Empire is one of the hottest shows on TV right now and it’s as much about the interesting storyline as it is about the stellar cast. From the Lyon clan with Terrence Howard, Taraji P. Henson, Jussie Smollet, Trai Byers and Bryshere Y. Grey to guest appearances from Naomi Campbell, Estelle and more; Empire is one show that has kept us glued to our TV screens.
The cast members (alongside Weeknd and Jourdan Dunn) are featured in an editorial for Vogue magazine where they talk about how the show has impacted their lives.
Read excerpts below.
Jussie Smollett on coming out in Empire and on Ellen: I talked to my mom and I talked to Lee and Taraji before I went on Ellen. Not for approval. But I respect and love them so much that their support means a lot. It’s deep and it’s happy and it’s sad and it’s strange—growing up, you are bred to feel alone. You’re trained to feel that you’re less than. And that’s when it’s the village’s job—and I don’t mean the West Village!—to cradle their arms around you and let you know that you’re not just OK, but you’re perfect.
Lee Daniels on the success of Empire: When you get put in a trash can and told you’re nothing at five years old, nothing scares you. You are fearless. You have to listen to your inner voice. And the minute you start listening to the establishment, and the minute you start buying into what ‘they’ believe, is when you lose. So you have to be willing to risk it all—all the time.

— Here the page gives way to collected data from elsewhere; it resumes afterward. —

Computed values

crystal; space group; theory; result
La₂Cu₂O₅; Pbam; DFT (r2SCAN); "current spin polarization along the optimal direction 0.0 %; max. AM spin splitting 0.00 eV; average altermagnetic spin splitting 0.000 eV; energy by which the lowest altermagnetic ordering is favored over its best non-AM competitor -93.4 meV per magnetic atom"
Cr₂S₃; R3̄c; DFT (r2SCAN); "current spin polarization along the optimal direction 0.0 %; max. AM spin splitting 0.00 eV; average altermagnetic spin splitting 0.000 eV; energy by which the lowest altermagnetic ordering is favored over its best non-AM competitor -74.3 meV per magnetic atom"
NiMnS4; P21/c; DFT (r2SCAN); "current spin polarization along the optimal direction 0.0 %; max. AM spin splitting 0.00 eV; average altermagnetic spin splitting 0.000 eV; energy by which the lowest altermagnetic ordering is favored over its best non-AM competitor -25.1 meV per magnetic atom"
double perovskite La₂NiRuO₆; -; DFT (r2SCAN); "current spin polarization along the optimal direction 0.0 %; max. AM spin splitting 0.00 eV; average altermagnetic spin splitting 0.000 eV; energy by which the lowest altermagnetic ordering is favored over its best non-AM competitor -5.8 meV per magnetic atom"
MnCrTeO₆; Pc; r2SCAN+U; "current spin polarization along the optimal direction 0.0 %; max. AM spin splitting 0.00 eV; average altermagnetic spin splitting 0.000 eV; energy by which the lowest altermagnetic ordering is favored over its best non-AM competitor -2.9 meV per magnetic atom"
LiMo₂O₄; P4₁22; r2SCAN+U; "current spin polarization along the optimal direction 0.0 %; max. AM spin splitting 0.00 eV; average altermagnetic spin splitting 0.000 eV; energy by which the lowest altermagnetic ordering is favored over its best non-AM competitor -0.4 meV per magnetic atom"
CsTi2Cl7; I41/amd; r2SCAN+U+rVV10; "current spin polarization along the optimal direction 0.0 %; max. AM spin splitting 0.00 eV; average altermagnetic spin splitting 0.000 eV; energy by which the lowest altermagnetic ordering is favored over its best non-AM competitor -7.4 meV per magnetic atom"
Sr₂MnRuO₆; I4/m; DFT (r2SCAN); "current spin polarization along the optimal direction 0.0 %; max. AM spin splitting 0.00 eV; average altermagnetic spin splitting 0.000 eV"
Fe(SO₄)F; C2/c; r2SCAN+U; "current spin polarization along the optimal direction 0.0 %; max. AM spin splitting 0.00 eV; average altermagnetic spin splitting 0.000 eV; energy by which the lowest altermagnetic ordering is favored over its best non-AM competitor -5.1 meV per magnetic atom"
CaMnCl₄; I4₁/a; r2SCAN+U; "current spin polarization along the optimal direction 0.0 %; max. AM spin splitting 0.00 eV; average altermagnetic spin splitting 0.000 eV"
alpha-NaMnO₂; -; r2SCAN+U; "current spin polarization along the optimal direction 0.0 %; max. AM spin splitting 0.00 eV; average altermagnetic spin splitting 0.000 eV"
MnCrF₅; C2/c; r2SCAN+U; "current spin polarization along the optimal direction 0.0 %; max. AM spin splitting 0.00 eV; average altermagnetic spin splitting 0.000 eV; energy by which the lowest altermagnetic ordering is favored over its best non-AM competitor -1.9 meV per magnetic atom"
K₂OsBr₆; P2₁/c; r2SCAN+rVV10; "current spin polarization along the optimal direction 0.0 %; max. AM spin splitting 0.00 eV; average altermagnetic spin splitting 0.000 eV; energy by which the lowest altermagnetic ordering is favored over its best non-AM competitor -16.4 meV per magnetic atom"
KCu₂F₆; Ima2; DFT (r2SCAN); "current spin polarization along the optimal direction 0.0 %; max. AM spin splitting 0.00 eV; average altermagnetic spin splitting 0.000 eV; energy by which the lowest altermagnetic ordering is favored over its best non-AM competitor -6.8 meV per magnetic atom"
CsMn₂AsPo; P4/mmm; r2SCAN+rVV10; "current spin polarization along the optimal direction 0.0 %; max. AM spin splitting 0.00 eV; average altermagnetic spin splitting 0.000 eV; energy by which the lowest altermagnetic ordering is favored over its best non-AM competitor -1.1 meV per magnetic atom"
FeCrO₄; I4₁md; r2SCAN+U; "current spin polarization along the optimal direction 0.0 %; max. AM spin splitting 0.00 eV; average altermagnetic spin splitting 0.000 eV; energy by which the lowest altermagnetic ordering is favored over its best non-AM competitor -128.6 meV per magnetic atom"
Sm2MnCrO6; P21/c; DFT (r2SCAN); "current spin polarization along the optimal direction 0.0 %; max. AM spin splitting 0.00 eV; average altermagnetic spin splitting 0.000 eV; energy by which the lowest altermagnetic ordering is favored over its best non-AM competitor -3.1 meV per magnetic atom"
double perovskite LiLa₂ReO₆; -; DFT (r2SCAN); "current spin polarization along the optimal direction 0.0 %; max. AM spin splitting 0.00 eV; average altermagnetic spin splitting 0.000 eV; energy by which the lowest altermagnetic ordering is favored over its best non-AM competitor -10.2 meV per magnetic atom"
Ba₂NiTaO₆; Fm3̄m; r2SCAN+U; "current spin polarization along the optimal direction 0.0 %; max. AM spin splitting 0.00 eV; average altermagnetic spin splitting 0.000 eV"
KOs₂O₆; I4₁22; r2SCAN+rVV10; "current spin polarization along the optimal direction 0.0 %; max. AM spin splitting 0.00 eV; average altermagnetic spin splitting 0.000 eV; energy by which the lowest altermagnetic ordering is favored over its best non-AM competitor -2.2 meV per magnetic atom"
CoO; P4₂/mnm; r2SCAN+U; "current spin polarization along the optimal direction 0.0 %; max. AM spin splitting 0.00 eV; average altermagnetic spin splitting 0.000 eV; energy by which the lowest altermagnetic ordering is favored over its best non-AM competitor -16.1 meV per magnetic atom"
MnFeCoAs; I4₁/amd; DFT (r2SCAN); "current spin polarization along the optimal direction 32 %; max. AM spin splitting 0.55 eV; average altermagnetic spin splitting 0.095 eV; energy by which the lowest altermagnetic ordering is favored over its best non-AM competitor 8.4 meV per magnetic atom"
TlNi₂Se₂; I4/mmm; DFT (r2SCAN); "current spin polarization along the optimal direction 0.0 %; max. AM spin splitting 0.00 eV; average altermagnetic spin splitting 0.000 eV"
CuO; P4₂/m; DFT (r2SCAN); "current spin polarization along the optimal direction 0.0 %; max. AM spin splitting 0.00 eV; average altermagnetic spin splitting 0.000 eV"
RbMnF₄; P2₁/c; DFT (r2SCAN); "current spin polarization along the optimal direction 0.0 %; max. AM spin splitting 0.00 eV; average altermagnetic spin splitting 0.000 eV; energy by which the lowest altermagnetic ordering is favored over its best non-AM competitor -25.1 meV per magnetic atom"
Cu2MnF6; P21/c; r2SCAN+U; "current spin polarization along the optimal direction 0.0 %; max. AM spin splitting 0.00 eV; average altermagnetic spin splitting 0.000 eV; energy by which the lowest altermagnetic ordering is favored over its best non-AM competitor -0.4 meV per magnetic atom"
GeV4S8; F-43m; DFT (r2SCAN); "current spin polarization along the optimal direction 0.0 %; max. AM spin splitting 0.00 eV; average altermagnetic spin splitting 0.000 eV; energy by which the lowest altermagnetic ordering is favored over its best non-AM competitor -9.8 meV per magnetic atom"
BaFeIO₆; P312; DFT (r2SCAN); "current spin polarization along the optimal direction 0.0 %; max. AM spin splitting 0.00 eV; average altermagnetic spin splitting 0.000 eV"
double perovskite La₂CoIrO₆; -; r2SCAN+U; "current spin polarization along the optimal direction 0.0 %; max. AM spin splitting 0.00 eV; average altermagnetic spin splitting 0.000 eV; energy by which the lowest altermagnetic ordering is favored over its best non-AM competitor -10.5 meV per magnetic atom"
CrV₂F₆; P2₁/c; r2SCAN+U+rVV10; "current spin polarization along the optimal direction 0.0 %; max. AM spin splitting 0.00 eV; average altermagnetic spin splitting 0.000 eV; energy by which the lowest altermagnetic ordering is favored over its best non-AM competitor -3.1 meV per magnetic atom"
CuCrO(PO₄); C2/c; DFT (r2SCAN); "current spin polarization along the optimal direction 0.0 %; max. AM spin splitting 0.00 eV; average altermagnetic spin splitting 0.000 eV; energy by which the lowest altermagnetic ordering is favored over its best non-AM competitor -5.0 meV per magnetic atom"
MnAsO₄; P2₁/c; r2SCAN+U; "current spin polarization along the optimal direction 0.0 %; max. AM spin splitting 0.00 eV; average altermagnetic spin splitting 0.000 eV; energy by which the lowest altermagnetic ordering is favored over its best non-AM competitor -24.5 meV per magnetic atom"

Terrence Howard on playing Homophobic Lucious: I’ll just be honest. I was raised behind the homophobic curtain. When I was like eight years old, my father stood me and my three brothers in front of him. ‘Are any of y’all some sissies? If I find out any of you are some sissies, I’ll cut your throat.’ From the moment when they had the guys kissing in the first 20 minutes of the pilot, I was like, ‘You’re going to lose everyone. Black people are going to change the channel! Men are going to change the channel!’ I had the same views that had been programmed into so many of us. And then Jussie became my best, best friend. It was like seeing life from a whole other perspective. I was never a bigot before. At least I didn’t think I was. But I was definitely prejudiced. I wouldn’t have allowed my son to have a gay friend . . . in the past. And now I’d be like, ‘That’s your friend.’ Something’s changed in me.